#### What is expected
Could you output exactly the lines from the one containing "Cu0.68Ag0.3InTe2 | 0.9 |" through the end of the records below, and nothing more?

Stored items
'''
CdCO3 (R-3c, powder): Linear compressibility of the a axis of CdCO3 under hydrostatic pressure (not biaxial strain), -(1/a) da/dP, between about 4 and 10 GPa at room temperature (positive means the axis shortens) | lab-measured | value 0.001 1/GPa
InSe (R3m, 3-layer polytype): Linear compressibility along the a axis (in the layer plane) of γ-InSe under hydrostatic pressure, -(1/a)da/dP in the low-pressure range; positive means that a shrinks | lab-measured | value 0.0063 1/GPa
MgB2 (P6/mmm, powder, 295 K): Fractional contraction of the c lattice constant per GPa of hydrostatic pressure, -(1/c0) dc/dP (positive means c shrinks), at room temperature up to about 0.6 GPa | lab-measured | value 0.00307 1/GPa
FeSb2 (Pnnm, powder, along c): Linear compressibility of the c axis (Pnnm, c about 3.2 A) under quasi-hydrostatic pressure (not biaxial strain), -(1/c)(dc/dP) from a linear fit over 0.7 to 8.1 GPa; positive means the axis shortens on compression | lab-measured | value 0.00479 1/GPa
FeSb2 (Pnnm, powder, along a): Linear compressibility of the a axis (Pnnm, a = 5.83 A) under hydrostatic pressure (not biaxial strain), -(1/a)(da/dP) at zero pressure from data up to 7.14 GPa; positive means the axis shortens on compression | lab-measured | value 0.00223 1/GPa
NbS2 (R3m, 3-layer polytype, powder, along c): Linear compressibility along c (across the layers), -(1/c0) dc/dP, from a linear fit up to 1.5 GPa of hydrostatic pressure; positive means c shrinks; uncertainty 0.004 per GPa | lab-measured | value 0.01 1/GPa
Laboratory data

## BaTiO3 (4mm, unclamped, along c)
Measured results
static permittivity: 129

## Al2O3 (film, anodic oxide)
Measured results
static permittivity: 6

## CaWO4 (from infrared oscillator analysis, in the basal plane)
Measured results
static permittivity: 10

## Al2O3 (ceramic, α, at 1 MHz, 99.5% pure, bulk density 3.87 g/cm3, 298 K)
Measured results
static permittivity: 9.7

## Ba4.0014Sr1.6986Sm8.2Ti18O54 (pseudo-tungsten-bronze, at microwave frequency)
Measured results
static permittivity: 85

## MgO (cubic, at 9.1 GHz)
Measured results
static permittivity: 9

## Pb0.3Ca0.7Fe0.15Nb0.15Ti0.7O3 (ceramic, at 2.7 GHz)
Measured results
static permittivity: 173

## NaBi(MoO4)2 (I41/a, scheelite type, along c)
Measured results
static permittivity: 42

## CdBr2 (at 500 kHz, 293 K)
Measured results
static permittivity: 8.6

## PbNb2O6 (ceramic, piezoelectric ceramic)
Measured results
static permittivity: 250

## Yb2Ba(Cu0.5Ni0.5)O5 (ceramic, microwave frequency)
Measured results
static permittivity: 8.5

## Ba5SrTa4TiO18 (ceramic, at microwave frequency)
Measured results
static permittivity: 33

Reported measurements

Experiment gives LiNbO3 (quasi-shear, propagation along y, along y) a transverse speed of sound of 4.4667 km/s.
Experiment gives (Mn0.04Fe0.77Mg0.12Ca0.08)3Al2Si3O12 (Ia-3d, garnet, displacement along [010], along [100]) a transverse speed of sound of 4.55 km/s.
According to lab measurements, Sr3Sc2Cu2S2O5 (I4/mmm) has a unit cell of a = 4.076 Å, c = 25.985 Å, 15.42 Å³ per atom.
In the laboratory, CaB2HF9 (P-1, triclinic, 150 K) shows a unit cell of a = 5.183 Å, b = 6.541 Å, c = 9.787 Å.
In the laboratory, RbC2N3 (C2/c) shows a unit cell of 18.52 Å³ per atom.
According to lab measurements, Pr2MoC2 (P42/mnm) has a unit cell of a = 5.813 Å, c = 10.325 Å, 17.44 Å³ per atom.
In the laboratory, ZrTe5 (Cmcm, powder) shows a unit cell of a = 3.96 Å, b = 14.5 Å, c = 13.78 Å.
According to lab measurements, BaTeMo2O9 (P21, 293 K) has a unit cell of 14.02 Å³ per atom.
In the laboratory, Y(Fe2Ge)2 (Pnnm, polycrystal, 1.5 K) shows a unit cell of c = 3.86 Å.
In the laboratory, CeFeGe3 (I4mm) shows a unit cell of a = 4.332 Å, c = 9.955 Å.
In the laboratory, CsCa0.98Tm0.02Cl1.5Br1.5 (Pm-3m) shows a unit cell of a = 5.553 Å.
In the laboratory, NaB6H12N2 (P21/c, 295 K) shows a unit cell of 9.55 Å³ per atom.
According to lab measurements, EuAu3In3 (Pmmn) has a unit cell of b = 7.681 Å.
In the laboratory, As2.04Se2.25S0.71 (P21/c) shows a unit cell of a = 4.268 Å.
In the laboratory, KH13C4N2O2 (P21/c, 153 K) shows a unit cell of 9.78 Å³ per atom.
In the laboratory, Ni2Co(PO4)2 (P21/c, 295 K) shows a unit cell of a = 5.864 Å, c = 10.182 Å.
In the laboratory, Rb3BaBiP4O14 (P21, 273 K) shows a unit cell of 16.76 Å³ per atom.
According to lab measurements, Hg2Os2O7 (Fd-3m, cubic pyrochlore, 300 K) has a unit cell of a = 10.245 Å.
According to lab measurements, MoO3 (P21/c, powder) has a unit cell of b = 7.433 Å, c = 10.648 Å.
In the laboratory, PuI3 (Cmcm, powder) shows a unit cell of c = 9.96 Å.
In the laboratory, Ba6Ho2Ti4O17 (P63/mmc, powder, 12-layer hexagonal perovskite, 300 K) shows a unit cell of a = 5.94 Å.
According to lab measurements, KCuBi2S4 (Cmc21) has a unit cell of a = 4.027 Å, b = 13.77 Å, c = 14.259 Å, 24.71 Å³ per atom.
In the laboratory, CuPd (Pm-3m) shows a unit cell of a = 2.988 Å.
In the laboratory, SrLaI4 (C2/c, 293 K) shows a unit cell of c = 7.423 Å.
According to lab measurements, KZnF3 (Pm-3m) has a unit cell of a = 4.054 Å.
In the laboratory, C7H13N3 (P-1, 213 K) shows a unit cell of 8.21 Å³ per atom.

Measured properties

compound & method & unit cell \\
\hline
ThMn2Ge2 (I4/mmm, ThCu2Si2 type, 77 K) & experiment & a = 4.045 Å, c = 10.906 Å \\
La2Se3 (I-43d, Th3P4-defect structure) & experiment & a = 9.055 Å \\
CoCO3 (R-3c, calcite type) & experiment & a = 4.662 Å, c = 14.963 Å \\
FeCl2(H2O)4 (monoclinic) & experiment & a = 8.28 Å, b = 7.17 Å, c = 5.91 Å \\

With a band gap of approximately 1.5 eV, Tl4SnSe4 is a semiconductor.

For Pd2SnU2, the band gap is zero.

Laboratory data

As measured, K2S2O6 (at 405 nm, along c, 298 K) is found to have a refractive index of 1.537. As measured, MnAlCl5 (at 589 nm, greatest principal value) is found to have a refractive index of 1.785. As measured, KMnF3 (at 589 nm) is found to have a refractive index of 1.447. KCa4Si8O20(OH)(H2O)8 (at 589 nm, hydroxyapophyllite, in the basal plane) was studied experimentally, and its refractive index equals 1.542. Ca6Si6O17(OH)2 (at 589 nm, xonotlite, least principal value) was studied experimentally, and its refractive index equals 1.583. SiO2 (quartz, rounded) was studied experimentally, and its refractive index equals 1.5. YAlO3 (at 1060 nm, perovskite, along c) was studied experimentally, and its refractive index equals 1.9346. As measured, GaAs (at 590.4 nm, pseudo-optical function, no overlayer correction) is found to have a refractive index of 3.94. C (at 589 nm, diamond, 298 K) was studied experimentally, and its refractive index equals 2.4173. As measured, Mn2SiO4 (at 589 nm, greatest principal value) is found to have a refractive index of 1.816. As measured, Ca3Fe2(SiO4)3 (Ia-3d, at 589 nm, andradite garnet) is found to have a refractive index of 1.88. MgCl2(H2O)6 (at 589 nm, bischofite, least principal value) was studied experimentally, and its refractive index equals 1.495.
In the laboratory, MgAl2O4 (Fd-3m, ceramic, spinel, hot-pressed, fine-grained (2 to 15 microns), maximum value) shows a Young's modulus of 241 GPa.
According to lab measurements, La (α, 298 K) has a Young's modulus of 37 GPa.
According to lab measurements, Fe (commercial purity, ingot iron, 298 K) has a Young's modulus of 205 GPa.
In the laboratory, Fe (bcc, 298 K) shows a Young's modulus of 200 GPa.
According to lab measurements, Si3N4 (ceramic, bearing ball material) has a Young's modulus of 314 GPa.
According to lab measurements, Zn (isotropic) has a Young's modulus of 108 GPa.
According to lab measurements, Ag (minimum over crystal directions) has a Young's modulus of 43 GPa.
In the laboratory, Sb (wire or whisker, 298 K) shows a Young's modulus of 68 GPa.
According to lab measurements, Au (293 K) has a Young's modulus of 78 GPa.
In the laboratory, TiC (cubic) shows a Young's modulus of 460 GPa.
According to lab measurements, Rh (99% purity, 773 K) has a Young's modulus of 336 GPa.
In the laboratory, C (graphite, whisker, along whisker axis) shows a Young's modulus of 998 GPa.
| Material | E_g (eV) |
|---|---|
| Ca5In2Sb6 | 0.64 |
| AgInTe2 | 0.96 |
| Ga0.832In0.168As0.134Sb0.866 | 0.56 |
| ZnIn2Se4 | 1.82 |
| Li2In2GeSe6 | 2.3 |
| Cu0.68Ag0.3InTe2 | 0.9 |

- NbS3 (P21/c): unit cell (measured) a = 6.752 Å, b = 4.974 Å, c = 18.131 Å
- Cu1.95Zn1.00Ge0.37Si0.64Se4 (Pmn21, 295 K): unit cell (measured) a = 7.847 Å, b = 6.757 Å, c = 6.469 Å
- H9C6N2Cl (P212121, 100 K): unit cell (measured) a = 5.702 Å, b = 8.533 Å, c = 14.781 Å, 9.99 Å³ per atom
- Ta3Sb (Pm-3n, powder, 295 K): unit cell (measured) a = 5.274 Å
- C6H10Br2HgN2S4 (P-1, 293 K): unit cell (measured) a = 7.623 Å, b = 8.951 Å, c = 10.914 Å
- Ti0.25Zr0.25Hf0.25Sn0.25O2 (Pbcn, alpha-PbO2 type, orthorhombic, 300 K): unit cell (measured) a = 4.836 Å, b = 5.633 Å, c = 5.136 Å
- C18H16Cl2N4O2S2 (P-1, 300 K): unit cell (measured) a = 6.01 Å, b = 8.79 Å, c = 9.26 Å
- MoP2O7 (Pa-3): unit cell (measured) a = 7.944 Å, 12.53 Å³ per atom
- WSe2 (P63/mmc): unit cell (measured) a = 3.289 Å, c = 12.988 Å
- CuH8C5BrNO2F2 (P21/m, 89 K): unit cell (measured) 10.76 Å³ per atom
- SnPHO3 (Cc, 295 K): unit cell (measured) 14.62 Å³ per atom
- C6H11O2N (P21/c, 293 K): unit cell (measured) 8.11 Å³ per atom
- Ba3Ti3B2O12 (P-62m): unit cell (measured) a = 8.738 Å, c = 3.942 Å, 13.03 Å³ per atom
- VCoSb (F-43m): unit cell (measured) a = 5.803 Å
- Cu3SbSe4 (I-42m): unit cell (measured) a = 5.654 Å
- Na3PuO4 (Fmmm, powder, 295 K): unit cell (measured) c = 13.302 Å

composition, source, linear thermal expansion coefficient [10⁻⁶/K]
MgO (cubic), lab-measured, 12
GaP (298 K), lab-measured, 5
"C (monolayer, graphene, in the basal plane, 298 K)", lab-measured, -8
"CaWO4 (tetragonal, along a)", lab-measured, 11
"Si3N4 (β, 313 to 1473 K)", lab-measured, 3.4
NaClO3 (430 K), lab-measured, 57
Rb (body-centered cubic), lab-measured, 90
CdS (300 to 343 K), lab-measured, 4.2
"ThO2 (ceramic, mean up to the upper temperature)", lab-measured, 8.6
"Y3Al5O12 (garnet, doped with 1 at% Nd, along [111], 273 to 523 K)", lab-measured, 7.8
CaF2 (Fm-3m), lab-measured, 18
"Fe (polycrystal, technically pure iron, 273 to 373 K)", lab-measured, 12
'''
#### Response
| Cu0.68Ag0.3InTe2 | 0.9 |

- NbS3 (P21/c): unit cell (measured) a = 6.752 Å, b = 4.974 Å, c = 18.131 Å
- Cu1.95Zn1.00Ge0.37Si0.64Se4 (Pmn21, 295 K): unit cell (measured) a = 7.847 Å, b = 6.757 Å, c = 6.469 Å
- H9C6N2Cl (P212121, 100 K): unit cell (measured) a = 5.702 Å, b = 8.533 Å, c = 14.781 Å, 9.99 Å³ per atom
- Ta3Sb (Pm-3n, powder, 295 K): unit cell (measured) a = 5.274 Å
- C6H10Br2HgN2S4 (P-1, 293 K): unit cell (measured) a = 7.623 Å, b = 8.951 Å, c = 10.914 Å
- Ti0.25Zr0.25Hf0.25Sn0.25O2 (Pbcn, alpha-PbO2 type, orthorhombic, 300 K): unit cell (measured) a = 4.836 Å, b = 5.633 Å, c = 5.136 Å
- C18H16Cl2N4O2S2 (P-1, 300 K): unit cell (measured) a = 6.01 Å, b = 8.79 Å, c = 9.26 Å
- MoP2O7 (Pa-3): unit cell (measured) a = 7.944 Å, 12.53 Å³ per atom
- WSe2 (P63/mmc): unit cell (measured) a = 3.289 Å, c = 12.988 Å
- CuH8C5BrNO2F2 (P21/m, 89 K): unit cell (measured) 10.76 Å³ per atom
- SnPHO3 (Cc, 295 K): unit cell (measured) 14.62 Å³ per atom
- C6H11O2N (P21/c, 293 K): unit cell (measured) 8.11 Å³ per atom
- Ba3Ti3B2O12 (P-62m): unit cell (measured) a = 8.738 Å, c = 3.942 Å, 13.03 Å³ per atom
- VCoSb (F-43m): unit cell (measured) a = 5.803 Å
- Cu3SbSe4 (I-42m): unit cell (measured) a = 5.654 Å
- Na3PuO4 (Fmmm, powder, 295 K): unit cell (measured) c = 13.302 Å

composition, source, linear thermal expansion coefficient [10⁻⁶/K]
MgO (cubic), lab-measured, 12
GaP (298 K), lab-measured, 5
"C (monolayer, graphene, in the basal plane, 298 K)", lab-measured, -8
"CaWO4 (tetragonal, along a)", lab-measured, 11
"Si3N4 (β, 313 to 1473 K)", lab-measured, 3.4
NaClO3 (430 K), lab-measured, 57
Rb (body-centered cubic), lab-measured, 90
CdS (300 to 343 K), lab-measured, 4.2
"ThO2 (ceramic, mean up to the upper temperature)", lab-measured, 8.6
"Y3Al5O12 (garnet, doped with 1 at% Nd, along [111], 273 to 523 K)", lab-measured, 7.8
CaF2 (Fm-3m), lab-measured, 18
"Fe (polycrystal, technically pure iron, 273 to 373 K)", lab-measured, 12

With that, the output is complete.